Are local arrays supported in OpenACC? If I change ‘flux_x_temp’ to an allocatable it works, but it feels rather weird to allocate it on the host only to completely forget about it and let OpenACC use it on the device instead. What’s the best practice on locals?

Tested on: Suse Linux, OSX, same results.

The entire code:

module test
implicit none
subroutine wrapper()
	implicit none
	call kernel ()
end subroutine

subroutine kernel()
	implicit none
	real(8) :: flux_x_temp(5,5,1)
	integer(4) :: i, j

!$acc kernels create(flux_x_temp)
!$acc loop independent
	do j=1,5
!$acc loop independent
		do i = 1,5
			flux_x_temp(i,j,0) = 2.0d0
		end do
	end do
!$acc end kernels
end subroutine
end module

program asuca
use test, only: wrapper
implicit none
call wrapper()
end program


pgf90 -Minfo=accel,inline -Mneginfo -ta=nvidia test_openacc.f90
PGF90-S-0155-Accelerator region ignored; see -Minfo messages (test_openacc.f90: 16)
16, Accelerator region ignored
18, Accelerator restriction: loop contains unsupported statement type
19, Accelerator restriction: unsupported statement type
0 inform, 0 warnings, 1 severes, 0 fatal for kernel
pgf90 -v
Export PGI=/usr/apps.sp3/isv/pgi/14.7
pgf90-Warning-No files to process

Hi MuellerM,

The problem here is that dead-code elimination optimization is removing the assignment since the “flux_x_temp” array is never used. Compiling the code without optimization (-O0) or using the values in the array will allow the region to be accelerated.

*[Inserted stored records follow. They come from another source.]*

With PBEsol, we obtain for LaCd2ZnP3 in Cmcm (temperature: 300) a lattice thermal conductivity in its best direction at 300 K by the Boltzmann equation in PBEsol of 6.51 W/(m K), a mean lattice thermal conductivity with one isotope of each element at 300 K by the Boltzmann equation in PBEsol of 4.76 W/(m K), a share of the heat-carrying phonons' scattering that is by four-phonon collisions at 300 K by the Boltzmann equation in PBEsol of 11.4 %, a free path beyond which half of the heat is carried at 300 K by the Boltzmann equation in PBEsol of 26.8 nm, a lattice thermal conductivity along a at 300 K by the Boltzmann equation in PBEsol of 6.51 W/(m K) and a lattice thermal conductivity along b at 300 K by the Boltzmann equation in PBEsol of 5.97 W/(m K).
With PBEsol, we obtain for Sn₄CaTe₅ in I4/m, #87 (temperature: 300) a lattice thermal conductivity in its best direction at 300 K by the Boltzmann equation in PBEsol of 2.88 W/(m K), a mean lattice thermal conductivity with one isotope of each element at 300 K by the Boltzmann equation in PBEsol of 2.31 W/(m K), a share of the heat-carrying phonons' scattering that is by four-phonon collisions at 300 K by the Boltzmann equation in PBEsol of 20.6 %, a free path beyond which half of the heat is carried at 300 K by the Boltzmann equation in PBEsol of 9.4 nm, a lattice thermal conductivity along a at 300 K by the Boltzmann equation in PBEsol of 2.00 W/(m K) and a lattice thermal conductivity along b at 300 K by the Boltzmann equation in PBEsol of 2.00 W/(m K).
Calculations on Be₁₀O₇N₂ in P3m1, #156 (temperature: 300, grain: 20) with PBEsol yield a lattice thermal conductivity in its best direction at 300 K by the Boltzmann equation in PBEsol of 165.21 W/(m K), a mean lattice thermal conductivity with one isotope of each element at 300 K by the Boltzmann equation in PBEsol of 135.38 W/(m K), a share of the heat-carrying phonons' scattering that is by four-phonon collisions at 300 K by the Boltzmann equation in PBEsol of 4.2 %, a free path beyond which half of the heat is carried at 300 K by the Boltzmann equation in PBEsol of 56.2 nm, a lattice thermal conductivity along a at 300 K by the Boltzmann equation in PBEsol of 165.21 W/(m K) and a lattice thermal conductivity along b at 300 K by the Boltzmann equation in PBEsol of 165.21 W/(m K).
Calculations on Er2HfS5 in C2/m (temperature: 300) with PBEsol yield a lattice thermal conductivity in its best direction at 300 K by the Boltzmann equation in PBEsol of 7.22 W/(m K), a mean lattice thermal conductivity with one isotope of each element at 300 K by the Boltzmann equation in PBEsol of 5.01 W/(m K), a share of the heat-carrying phonons' scattering that is by four-phonon collisions at 300 K by the Boltzmann equation in PBEsol of 9.0 %, a free path beyond which half of the heat is carried at 300 K by the Boltzmann equation in PBEsol of 66.5 nm, a lattice thermal conductivity along a at 300 K by the Boltzmann equation in PBEsol of 2.17 W/(m K) and a lattice thermal conductivity along b at 300 K by the Boltzmann equation in PBEsol of 7.22 W/(m K).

Calculated properties

compound & symmetry & case & theory & remark & lowest principal value of the elastic dipole tensor for q = -2, E$_F$ = E$_{VBM}$ (positive = expansive) [eV] & intermediate principal value of the force dipole tensor (elastic dipole, positive for dilation of the crystal) in the -2 charge state, E$_F$ at the valence band top [eV] & P$_1$ in the -2 charge state for E$_F$ = E$_v$ (elastic dipole principal values ordered P$_1$ ≥ P$_2$ ≥ P$_3$, positive for dilatation of the crystal) [eV] \\
\hline
InGaZnO4 & P2/m & vacancy of Zn, with its cations ordered, in its lowest form at each charge & r²SCAN & not checked against measurements & -7.8 & 1.0 & 2.9 \\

First-principles data

cubic spinel CuIn5S8 by r2SCAN+rVV10 → E_f -0.75 eV/atom
CsInB2N2 in P-6m2 by r2SCAN+rVV10, from the elastic constants → polycrystalline P-wave velocity V_P 4.66 km/s, v_t (polycrystal) 2.66 km/s, elastic Debye temperature 106 K
MgAlV4O8 in F-43m by r2SCAN (remark: the magnetic order is undecided) → maximum local magnetic moment 1.59 μB, μ_0M_s 0.00 T, abs(P(E_F)) 0.00 %
Gd8MnTa7O32 in C2 by r2SCAN → elastic shear modulus 68 GPa, Young's modulus 179 GPa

Computed values

We ran r2SCAN meta-GGA on Pd5GaSb in P4/mmm and found that its quadrupole coupling size (Sb) is 98.0 MHz and its highest NQR line (Sb) is 29.4 MHz.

{"formula": "Ru(tmm)(CO)3 adsorbed on Ru/Si-terminated CsCl-type RuSi(110)", "case": "tmm: trimethylenemethane", "xc": "rev-vdW-DF2", "maximum Ru–C bond distance in the adsorbate [Å]": 2.31, "adsorbate C–C bond length [Å]": 1.44, "adsorbate C–O bond length [Å]": 1.15}
{"formula": "RuCp2 adsorbed on Ru(0001) precovered with 3.8 NH per nm²", "case": "surface cell area 1.59 nm²", "xc": "rev-vdW-DF2", "maximum Ru–C bond distance in the adsorbate [Å]": 2.20, "largest C-C bond length inside the adsorbate [Å]": 1.44}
Simulation summary

1. C8H12Cl4N4O2V2 [P-1], at 1 gigapascals: r2SCAN+rVV10 magnetic moment 0.1 μB per atom
2. Ni3Cr [Pmmn]: LDA magnetic moment 0.0 μB per atom
3. TaMnSe5 [P21/m]: r2SCAN+rVV10 (remark: not the ground state) magnetic moment 0.5 μB per atom
4. Al3Co4Ta [I4/mmm]: WC magnetic moment 0.3 μB per atom
5. Ru3RhCo6 [P3m1]: r2SCAN magnetic moment 1.0 μB per atom
6. In3Mn2 [P4/m]: PBEsol (remark: not the ground state) magnetic moment 1.2 μB per atom
7. MnN2Se2 [P-3m1]: rMS-RPBEl magnetic moment 0.6 μB per atom
8. VMn3Ag3S8 [R-3m], lattice parameters set to Ag3Mn3VSe8 values: HSE06 magnetic moment 0.9 μB per atom
9. trinickel silicide [Fm-3m], lattice parameters set to Mn3Si values: HISS magnetic moment 0.5 μB per atom
10. iron monostannide [P6/mmm]: LDA magnetic moment 0.7 μB per atom
11. inverse trirutile V2WO6, +0.75% [100] uniaxial strain: PBEsol magnetic moment 0.4 μB per atom
12. Ni5Si [Cmmm], FM ordering: TASK magnetic moment 0.3 μB per atom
Compound & Symmetry & Case & Functional & Remark & Result & measured \\
\hline
alpha-Fe & - & (110) face, 3.9 Å film & PBEsol & - & magnetic moment 2.58 Bohr magnetons per atom & - \\
vanadium tin sulfide (VSn2S6) & C2/m, monoclinic & nanosheet, 1 layer & PBE+D3(BJ) & - & E_vac − EF 5.98 eV & - \\
B2 ZnAu & - & (110) face, 9.0 Å film & r2SCAN & doubtful: it includes the strain energy of another functional's geometry & surface energy σ 0.90 J m-2 & - \\
Mo & - & (110) face, 19.9 Å film & r2SCAN+D3(BJ)-ATM & - & surface energy σ 3.28 J m-2 & Mo (bcc, Im-3m): mean surface energy = 2.2 J/m² \\
AlGa3N2As2 & P3m1, trigonal & - & AM05 & - & mean density of states in a window of roughly ±0.4 eV centred on EF 0.132 states/eV per atom & - \\
BN & P-6m2, hexagonal & C substituting for N (C_N) (site 2 of 2), 12.5% C & r2SCAN & - & total magnetization of the cell 1 μB; max. atomic spin moment ms 0.313 μB & - \\
HfSn3O8 & C222 & N substituting for O (site 3 of 3), 12.5% N & r2SCAN & - & total magnetization of the cell 1 μB & - \\
3C-SiC & - & - & GFN1-xTB (tight binding) & - & volume 11.3 Å³/atom & volume = 10.35 Å³/atom (diffraction) \\
cadmium sulfide (CdS) & P63mc, hexagonal & Se substituting for S (Se_S) (site 2 of 4), 1 in 24 & PBE & - & substitution energy E_sub 0.10 eV & - \\
ZnCl2 & Pna21 & (100) surface, 12.8 Å film & LDA & - & electron affinity 4.29 eV & - \\
monoclinic GaInO3 & - & (100) face, 12.7 Å film & PBEsol & - & electron affinity 4.93 eV & - \\
ordered Cd0.5Zn0.5Se & R3m, rhombohedral & (11-20) face, 4.2 Å film & HSE06@PBE & - & calculated band gap Eg 2.95 eV & bulk Cd0.5Zn0.5Se (alloy, F-43m): band gap = 2.1 eV (experimental value quoted from Adachi's 2009 compilation) \\
ordered Cd0.5Zn0.5Te & R3m, rhombohedral & - & r2SCAN & - & unit cell dimension a 4.471 Å; c-axis lattice parameter 44.14 Å & - \\
Bi3SbSe3Te3 & - & neutral Te-site vacancy (V_Te) (next to 3 Bi) in a sheet, 20-atom cell & HSE06 & doubtful & electron affinity 4.61 eV & - \\
barium silver oxide (BaAgO2) & - & (001) slab, about 9 Å thick (on the ordered crystal's own axes) & PBE & - & valence band maximum below the vacuum level 4.21 eV & - \\
beta-Si3N4 & - & - & PET-MAD-S 1.6 (machine-learned potential) & - & volume 10.4 Å³/atom & volume = 10.40 Å³/atom (295 K, diffraction) \\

% pgf90 -acc test.f90 -Minfo=accel -O0
     14, Generating create(flux_x_temp(:,:,:))
         Generating Tesla code
     16, Loop is parallelizable
     18, Loop is parallelizable
         Accelerator kernel generated
         16, !$acc loop gang, vector(4) ! blockidx%y threadidx%y
         18, !$acc loop gang, vector(32) ! blockidx%x threadidx%x

Hope this helps,

Thanks Mat, I didn’t expect this to happen before the OpenACC parallelization comes in. Wouldn’t it be better to do all optimizations after the CUDA (or PTX) code has been generated, to avoid these sorts of errors?

Edit: Ah I think this might come from the optimizer touching the codetree only after Fortran has been parsed, but not after CUDA C has been generated? I think I can understand the reasoning behind this. The speedups I sometimes see for compute bound code vs. naive CUDA C code wouldn’t be possible otherwise, except if you make another pass over the generated C code.